Note that while each of these planeswalkers all have their own identity, they do also play together as well. If Arlinn makes a wolf, Domri can give it haste so it can immediately attack. And if Domri gives the wolf haste, then it qualifies for Samut's +X/+X growth ability. So each of them feels different to play, and they each have a different mechanical identity, but they're not so different that they cannot all fit into the same set.


  1. You know, after the fact, I think I actually took the easy way out with this one. Gruul is actually easier to design for at lower rarities. It's the high-end flashy stuff that can be challenging because it tends to be such a straightforward color pairing.
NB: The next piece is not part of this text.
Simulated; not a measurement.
{"series": "MoF6* → MoF5* + F* on tetragonal MoSi₂(112)", "what_changes": "the layer that covers the face", "about": "These values are gathered from the members' own records, and the series may have further members that aren't given here. A pair of members is compared in the methods that have both. The methods disagree on it if two put it in opposite orders, each by more than any stated margin, and it's otherwise too close to tell if one is within that margin. Signs are counted likewise. A percentage is null where the mean size is within the margin. Agreement between methods doesn't show that they're right.", "quantities": [{"quantity": "the top above the free molecule, in eV", "methods_and_checks": ["Plane-wave PAW DFT. rev-vdW-DF2 made the structures and vibrations, from starts that learned potentials proposed, and r²SCAN+rVV10, optB88-vdW and RPBE are single points on those structures. optB88-vdW is close kin to rev-vdW-DF2, so their agreement shows little. RPBE has no dispersion, so it binds large fragments too weakly, to the slab and to each other. A star marks what is adsorbed. Energies are electronic, with no zero-point energy unless they say so. PET-MAD ran with D3 dispersion. A covered cell keeps its whole layer, and no barrier to getting through that is counted. Against 15 barriers of small molecules on Ru, Rh, Ir and NiAl, derived from measurements (three are those of functionals that match molecular beams, one of them RPBE), the mean absolute error was 0.41 eV (46% of the mean size) in rev-vdW-DF2, 0.50 (55%) in r²SCAN+rVV10, 0.35 (39%) in optB88-vdW and 0.16 (18%) in RPBE. On average rev-vdW-DF2 put the 7 from the gas 0.56 eV (77%) too low, the 5 splittings on the surface 0.29 eV (31%) too low and the 3 recombinations 0.28 eV (22%) too high. In rev-vdW-DF2, 29 differences between them of over 0.2 eV (0.87 on average) were 58% off, and 86% had the right sign. So rev-vdW-DF2 missed our pass mark (0.2 eV and 25%, with differences under 50% off and 85% right in sign). RPBE met it. Trends between faces are barely tested. No measured case had a halogen, a precursor or a large ligand, or was on Mo or a silicide. That check is of clean faces. Among spectators only two values were checked, water's binding among O on Ru and CO's barrier to burning among O on Rh (with 0.44 of a layer, against the measured 0.5), and the mean absolute error was 0.18 eV (20% of the mean size) in rev-vdW-DF2, 0.33 (37%) in r²SCAN+rVV10, 0.18 (21%) in optB88-vdW and 0.27 (30%) in RPBE. These are too few for a pass."], "members": [{"member": "none", "note": "The saddle's mode hardly changes the reacting Mo–F distance, so it's mainly another motion, such as a turn, a slide or an approach to the slab.", "rev-vdW-DF2": -2.13, "r²SCAN+rVV10": -2.73, "optB88-vdW": -2.34, "RPBE": -1.52}, {"member": "H*, 9 in the cell, or 7.3 a nm²", "note": "The saddle's mode hardly changes the reacting Mo–F distance, so it's mainly another motion, such as a turn, a slide or an approach to the slab. Its own record lists doubts.", "rev-vdW-DF2": -1.73, "r²SCAN+rVV10": -2.32, "optB88-vdW": -1.84, "RPBE": -0.84}, {"member": "F*, 12 in the cell, or 9.7 a nm²", "note": "Its own record lists doubts.", "rev-vdW-DF2": -0.39, "r²SCAN+rVV10": -0.89, "optB88-vdW": -0.81, "RPBE": 0.44}, {"member": "Si*, 21 in the cell, or 16.9 a nm²", "note": "On the lowest proposed path DFT couldn't converge this step's saddle, so the barrier is only an estimate, which may be too high or too low. Its own record lists doubts.", "rev-vdW-DF2": -2.19, "r²SCAN+rVV10": -2.81, "optB88-vdW": -2.44, "RPBE": -1.91}, {"member": "Mo*, 24 in the cell, or 19.4 a nm²", "note": "Its own record lists doubts.", "rev-vdW-DF2": -5.41, "r²SCAN+rVV10": -6.3, "optB88-vdW": -5.56, "RPBE": -3.9}], "agreement": {"margin": 0.05, "all methods but RPBE": {"on_each_member's_sign": {"agree": 5, "disagree": 0}, "on_each_pair's_order": {"agree": 10, "disagree": 0}}, "all methods": {"on_each_member's_sign": {"agree": 4, "disagree": 1}, "on_each_pair's_order": {"agree": 10, "disagree": 0}}, "r²SCAN+rVV10 against rev-vdW-DF2": {"on_each_member's_sign": {"agree": 5, "disagree": 0}, "on_each_pair's_order": {"agree": 10, "disagree": 0}, "mean_difference": -0.64, "mean_absolute_difference_as_percent_of_the_mean_size": 27.0, "mean_absolute_difference_in_changes_between_members_as_percent_of_their_mean_size": 7.7}, "optB88-vdW against rev-vdW-DF2": {"on_each_member's_sign": {"agree": 5, "disagree": 0}, "on_each_pair's_order": {"agree": 10, "disagree": 0}, "mean_difference": -0.228, "mean_absolute_difference_as_percent_of_the_mean_size": 9.6, "mean_absolute_difference_in_changes_between_members_as_percent_of_their_mean_size": 6.9}, "RPBE against rev-vdW-DF2": {"on_each_member's_sign": {"agree": 4, "disagree": 1}, "on_each_pair's_order": {"agree": 10, "disagree": 0}, "mean_difference": 0.824, "mean_absolute_difference_as_percent_of_the_mean_size": 34.8, "mean_absolute_difference_in_changes_between_members_as_percent_of_their_mean_size": 26.1}}}]}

    Making an uncommon Teferi, though. That's probably a bit harder.

  2. I think Wizards has gotten a lot of good practice making these from the Planeswalker decks. I assume most Planeswalkers at that power level would be acceptable for Limited. Here's the list:

    The main pattern they've used here though is just making them cost 5+ mana. They also still have ultimates, but not all of the ultimates win you the game and they take several turns to reach.

    1. I take it back. All of them cast some "big sorcery" type effect, most of which should win the game. All take at least 2 turns of upticking before they can activate though.

    2. I suspect some of the planeswalkers are going to have high costs, but I don't think they can do that with all of them, or at least not in all colors. Otherwise it's going to be awkward to try to be the first to play a planeswalker when the opponent has already developed a board.

      I am curious about what the speed of the limited format will be. It's fascinating to me to notice the massive difference in the speed of Guilds of Ravnica vs. Ravnica Allegiance and how that impacts play styles. I think War of the Spark by necessity has to be slower precisely so the planeswalkers can be played. But I'm curious as to how slow it will be.

  3. While this seems like a good exercise, in a real set the fix is easy. Just don't make more than one uncommon planeswalker with the same color pairing. That way only the uncommon one needs to be a signpost, the others can be much looser.

    1. I can definitely imagine that happening here. Domri seems like a good choice for an uncommon (it's his home after all). Arlinn as a rare so she can be a token-making bomb without being too powerful. Then maybe Samut as a Mythic or even another rare.

      Something I had to cut out of the piece for space is that there's likely going to be quite a few three-color planeswalkers as well. And I suspect three- or even four-color decks are going to be the norm in limited. Players are going to want to splash planeswalkers. (That suggests to me the likelihood of a slow playstyle in this set, but I guess we'll see.)

      And after I wrote this MaRo said on Blogatog that there's some color shifting among the planeswalkers, but all of them still have a color that they've always had. So Samut could be shifted to RW for War of the Spark or she could even been Naya. You could simply add an anthem-esque emblem as an ultimate on the card I created and add white to her casting cost and it would totally be on point for her.

    2. Oh, also, I bet they could go interesting places with Dovin if they shifted him into Esper colors.